The comments were erudite and provided me many new directions. The notion of acceleration appears to be at the heart of social media. Again it is a question of time. The idea that we are overwhelmed by information in our everyday lives is not new. Richard Wurman wrote an excellent book on this very topic back in 2000 called Information Anxiety 2. His focus was on information architecture and good design. I feel that while good design can help, it is not a solution to this wicked problem. Actually, I think design may be a part of the problem.
The problem lies much deeper as pointed out by _Monocle_ :
“I think the question – and I don’t have an answer – is whether the acceleration and homogenization and simplification forces we see now are _greater_ than they’ve been in the past and if so, are they actually more dangerous. Or is it just a faster evolving system to the next thing?”
I feel this question is tied in to an observation made by ZeWitness: “Reader frustration due to being overwhelmed is a reality.” Feelings of overwhelming quantities is a question of time and acceleration as well as of trying to navigate through space.
The Xtraman said, “the shallow worship of hits and numbers of followers is diluting worthwhile content, which is being sacrificed in the name of immediacy. It’s dumbing down by any other name.”
Jim Lawrence said, “The trick is not to treat your blog as a sausage machine but as a space where you can think, imagine and create. I would rather write something good that is only read by a few people than churn out any old nonsense just for the sake of pandering to a mass readership.”
I wonder, then, if by participating in social media, are we guilty of being a part of a massive production line, feeding on itself where there is no time for thinking about quality, aesthetics and poetics, and does this really matter? My gut response is yes, we should make time to think about quality because while difficult to measure and define, it does matter a great deal, to me, anyway.
The terms ‘social media’ and ‘content’ are reductivist shorthand. By using them I have fallen prey to the forces of homogenization and simplification. However, before I unpack these terms, I want to take the time to digress and step back to look at the socio-historical context within which I live. We are operating in a world that is driven by discourses of globalization, consumerism and commodification. Some would call it late capitalism, others see a new Middle Ages approaching. We have seen the disruption of the Western canon and the rise of relativism in art with the appearance of artists such as Damian Hirst. The canonisation of literature is now driven by huge publishing houses.

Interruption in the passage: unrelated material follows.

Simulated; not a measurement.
{"formula": "YPd2Ga3", "space_group": "P6/mmm", "property": "surface energy and work function", "of": {"face": "(1 0 -1 0)", "terminations": ["Pd, with 2 Ga at 0.77 Å beneath it as cut", "YGa, with Pd at 1.53 Å beneath it as cut"]}, "method": {"name": "r²SCAN on a slab", "program": "dft", "known_error": "In our r²SCAN tests, work functions were 0.2 eV too low on average and up to 0.7 (37 faces of 16 crystals), and five elements' mean surface energies within 21% of measurement; compounds' are untested."}, "notes": ["The surface stress is rough: in our test on one face of a metal, it went from 0.8 to 1.9 N/m with the mesh and the thickness.", "The slab's two sides differ, so its energy and stress are their means, and any pair of numbers is in the order of the terminations.", "The slab is bare and stoichiometric. A learned potential (PET-OMat) chose its cut and starting positions, from which r²SCAN relaxed it, with its middle held. A reconstruction may have been missed, and no other thickness was tried."], "structure": {"cell": {"a": 5.308, "c": 4.245}, "sites": [["Y", "1a", 0, 0, 0], ["Pd", "2c", "1/3", "2/3", 0], ["Ga", "3g", 0.5, 0, 0.5]], "relaxed_in": "r²SCAN", "starting_structure": "a calculated one from the Alexandria database", "slab": {"atoms": 18, "thickness_A": 13.8, "surface_cell": {"a": 4.25, "b": 5.31, "gamma": 90.0}}}, "values": {"mean_surface_energy_J_per_m2": 1.23, "work_function_eV": [4.4, 3.69], "mean_tensile_surface_stress_averaged_over_directions_N_per_m": 1.1, "outer_atoms_move_out_from_slab_middle_A": [{"Pd": -0.34}, {"Ga": 0.13, "Y": -0.19}]}, "ground_state": {"method": "r²SCAN", "program": "dft", "energy_above_hull_meV_per_atom": 7, "magnetic_order": "none"}, "notes_on_the_results": {"notes": ["The cut breaks 17.8 Y–Ga (3.40 Å), 13.3 Y–Pd (3.06 Å), 8.9 Ga–Ga (2.65 Å), 8.9 Pd–Ga (2.62 Å) and 4.4 Pd–Pd (3.06 Å) bonds per nm², for the two new faces together."]}, "run_times": {"this_property": ["The learned potential PET-OMat, first guess at the structure, which DFT may not use (6 atoms): 7 s on 4 vCPUs (Intel Xeon).", "The learned potential PET-OMat, screening and relaxations of candidate slabs, 3 runs (at most 112 atoms): from 54 s (1 face) to 6.0 min (12 faces) on 16 vCPUs (AMD EPYC), summing to 8.6 min.", "r²SCAN relaxation in a fixed cell, 6 runs (cell with vacuum): from 21 s (24 atoms, 49 k-points, 7 steps) to 5.8 min (60 atoms, 24 k-points, 5 steps) on 16 vCPUs, summing to 13 min.", "r²SCAN single point, 9 runs: from 17 s (24 atoms, 121 k-points, cell with vacuum) to 4.6 min (60 atoms, 48 k-points, cell with vacuum) on 16 vCPUs, summing to 14 min.", "r²SCAN single point, 3 runs (6 atoms): from 22 s (1,936 k-points) to 87 s (2,541 k-points) on 4 vCPUs (Intel Xeon), summing to 3.0 min.", "Together these used 9.6 vCPU-hours.", "These runs were for 6 cuts of its faces together."]}}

I recently watched a video of lecture by Ed Soja. It is a discussion of the Portman’s Bonaventura Hotel in LA. The gist of the interview was that these spaces are designed to emphasize the spatial over the temporal in order to set up a new set of relations with the experiencing subject to seduce them into submitting to authority. The spatiality of postmodernity is fragmented, disorienting thus making us more willing to submit to authoritative controls in order to ease our discomfort. The ubiquity of surveillance technologies is another indicator of our submission. I feel this also applies to our virtual spaces including social media where again the spatial is privileged over the temporal.
Perhaps being lost is something we should embrace with enthusiasm rather than searching for compasses and submitting to controls in order to avoid feelings of dislocation and associated discomfort.